ASSIGNED TASK:
Repeat the first line of the listing and each line after it, exactly, through the line containing "Simulation summary".

GIVEN DATA:
== Segment start ==

In experiments on undoped ZnSiP2 (chalcopyrite, I-42d), the band gap is 2.07 eV. A Pd atom occupying a Zn lattice site (Pd<sub>Zn</sub>) in chalcopyrite ZnSiP<sub>2</sub> [I-42d] (substitution level 1/8) was studied in TASK, where its calculated widest band gap in the vicinity of the Fermi level equals 1.440 eV and its calculated E<sub>gap</sub> (HOMO-LUMO) equals 0.000 eV.
When undoped RbZn2BO3Cl2 (R32) is measured, the optical gap is 6.26 eV (UV absorption). Within r2SCAN+D3(BJ), a Hg atom occupying a B lattice site (Hg<sub>B</sub>) in RbZn<sub>2</sub>BO<sub>3</sub>Cl<sub>2</sub> [R32] (substitution level 1/4) is found to have a calculated widest band gap in the vicinity of the Fermi level of 2.884 eV and a calculated E<sub>gap</sub> (HOMO-LUMO) of 0.746 eV.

Simulation summary

r2SCAN+SOC predicts that Nb3VMoC5 (Cm) has a density of states within about 0.2 eV of the Fermi level of 0.449 states/eV per atom. r2SCAN meta-GGA predicts that cubic Mg2Si (+2.4% strain applied along the [111] axis) (remark: without LO-TO splitting) has a highest zone-center phonon frequency of 288 cm⁻¹. As measured, unstrained Mg2Si (Fm-3m) has a highest zone-centre phonon of 266.9 cm⁻¹ (300 K, infrared-active TO mode). HSE06 hybrid DFT gives orthorhombic Cs2K4I5Br (#38) (applied [001]–[010] shear of +1.8%) a mean distance to the nearest neighbour of 3.514 Å and a shortest distance from K to its first shell of neighbours of 3.298 Å. HSE06 hybrid DFT predicts that tetragonal CsKCa2Bi2 intermetallic (#99) has a formation energy of -0.81 eV per atom. r2SCAN meta-GGA gives orthorhombic In5N2Sb3 (#44) (-0.8% strain applied along the [010] axis) a longest distance from N to its first shell of neighbours of 2.235 Å and a mean transverse strain of 0.384 %. SG4 gives HgCd2Te3 (Imm2) an elastic Debye temperature of 148.5 K. HSE06 hybrid DFT predicts that Ga2Al2P3Sb (Cm) has a lattice constant a of 13.21 Å, a lattice constant b of 3.987 Å, a lattice constant c of 6.906 Å, a density of 3.785 g/cm³, a mean distance to the nearest neighbour of 2.397 Å and a β of the conventional cell of 100.2 °. HSE03 gives cubic strontium molybdenum sulfide SrMoS3 (#221) a computed band gap of 0.00 eV. r2SCAN+D3(BJ) predicts that trigonal Mo3S2Te4 (#156) has a volume of 23.3 Å³ per atom. HSE06 hybrid DFT predicts that hexagonal titanium palladium silicide TiPdSi (#189) has a density of states within about 0.2 eV of the Fermi level of 0.388 states/eV per atom, a shear modulus (Hill average) of 81.11 GPa, a Young's modulus (Hill average) of 211.7 GPa, an energy relative to the Pnma structure of 45.62 meV/atom, a Poisson's ratio (Hill average) of 0.305 and a longitudinal speed of sound in a polycrystal of 6.475 km/s. r2SCAN-L gives SrMgAg5 (I-4m2) (-0.5% biaxial strain in the (001) plane) a density of states within about 0.2 eV of the Fermi level of 0.385 states/eV per atom. PET-OMat-S (machine-learned potential) gives hexagonal Mg3La3Pt2Ag intermetallic (#189) a lowest optical phonon at the zone centre (negative if imaginary) of 61.43 cm⁻¹. GGA-PBEsol gives tetragonal sodium gallium iodide Na3GaI4 (#139) (+1.5% strain applied along the [110] axis) a volume of 33.2 Å³ per atom. r2SCAN meta-GGA predicts that Ir3Ni3Cu (Cm) has a formation energy of 0.07 eV per atom. PBEsol+DMFT predicts that rhombohedral LaFeO3 (+2% strain applied along the [11-20] axis) has a largest lasting moment of a d shell in the paramagnet of 4.647 μB and a largest instantaneous moment of a d shell of 4.679 μB. PBEsol+DMFT predicts that tetragonal CoPt2Cu intermetallic (#123) has a largest lasting moment of a d shell in the paramagnet of 1.367 μB, a largest instantaneous moment of a d shell of 1.812 μB and a mass enhancement of the quasiparticles of 2.531.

== Segment end ==

EXPECTED ANSWER:
In experiments on undoped ZnSiP2 (chalcopyrite, I-42d), the band gap is 2.07 eV. A Pd atom occupying a Zn lattice site (Pd<sub>Zn</sub>) in chalcopyrite ZnSiP<sub>2</sub> [I-42d] (substitution level 1/8) was studied in TASK, where its calculated widest band gap in the vicinity of the Fermi level equals 1.440 eV and its calculated E<sub>gap</sub> (HOMO-LUMO) equals 0.000 eV.
When undoped RbZn2BO3Cl2 (R32) is measured, the optical gap is 6.26 eV (UV absorption). Within r2SCAN+D3(BJ), a Hg atom occupying a B lattice site (Hg<sub>B</sub>) in RbZn<sub>2</sub>BO<sub>3</sub>Cl<sub>2</sub> [R32] (substitution level 1/4) is found to have a calculated widest band gap in the vicinity of the Fermi level of 2.884 eV and a calculated E<sub>gap</sub> (HOMO-LUMO) of 0.746 eV.

Simulation summary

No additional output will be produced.